Mini-Project 1

(now) Due: September 23

Published

September 16, 2025

In your first project you are to use tools learned this far to explore a real dataset.

Datasets

Use one of these datasets below:

  1. American Time Use Survey
    1. From the U.S. Bureau of Labor Statistics
    2. ATUS Overview - link
    3. The codebook: link
    4. Load the data via:
    library(tidyverse)
    atus_data <- read_rds("https://euclid.nmu.edu/~joshthom/teaching/dat309/week2/ATUS2/ATUS_data.RDS")
  2. Panel Study of Income Dynamics
    1. Based at the University of Michigan
    2. PSID Overview - link
    3. How to Download: - link

Required Components

  1. Use one of the datasets above.
  2. Submit a .html file rendered via Quarto / Rmarkdown.
  3. Present your project to class: 3-5 minutes (max!)
  4. Use
    1. ggplot() with good labels & legends
    2. filter()
    3. select()
    4. facet_wrap() or facet_grid()
    5. rename()
    6. group_by() & summarize()
  5. Include the following plots
    1. barplot
    2. boxplot
    3. scatterplot
  6. Include a brief summary and conclusion.
  7. Include a brief discussion each of your plots. Two-three sentences should suffice.

Tips

  1. Create an R-script to do your exploratory work.
  2. Comment well.
  3. After you have some good plots and/or statistics, copy your work into the .qmd file.
  4. Remember, your markdown environment is different than your console, so you will have to load the data/tidyverse again.
  5. This page sheds light on the haven package we’re using with the ATUS data. Two tools that might be useful:
library(tidyverse)
library(janitor)

df <- read_rds("https://euclid.nmu.edu/~joshthom/teaching/dat309/week2/ATUS2/ATUS_data.RDS") |> clean_names()

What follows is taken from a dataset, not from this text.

| Compound | Case | Method | Remark | Log10 of the uptake rate on TiN(100) over that on SiO2 (150 °C) |
|---|---|---|---|---|
| uncovered TiN(100) compared with amorphous SiO2 having an OH density of 4.1 nm⁻² | initial uptake of (cyclopentadienyl)tris(dimethylamido)hafnium with no inhibitor, precursor supplied at 10 Pa | transition-state theory on optB88-vdW//r2SCAN+rVV10 (no better than guessing on published processes) | r2SCAN+rVV10 missed its lab check on sticking probabilities; first steps on ideal surfaces, not a film's selectivity; one patch of a glass that a learned potential made; the slab has a lower form; this approach missed its lab check on selectivity; uptake on TiN(100) may be too high | -0.2 |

# make the hvn+lbl a factor
new_atus <- df |> mutate(sex =  haven::as_factor(sex))
# use the number part of the hvn+lbl variable
new_atus <- new_atus |> mutate(sex = haven::zap_labels(sex))
library(tidyverse)
atus_data <- read_rds("https://euclid.nmu.edu/~joshthom/teaching/dat309/week2/ATUS2/ATUS_data.RDS")
# filter(data, )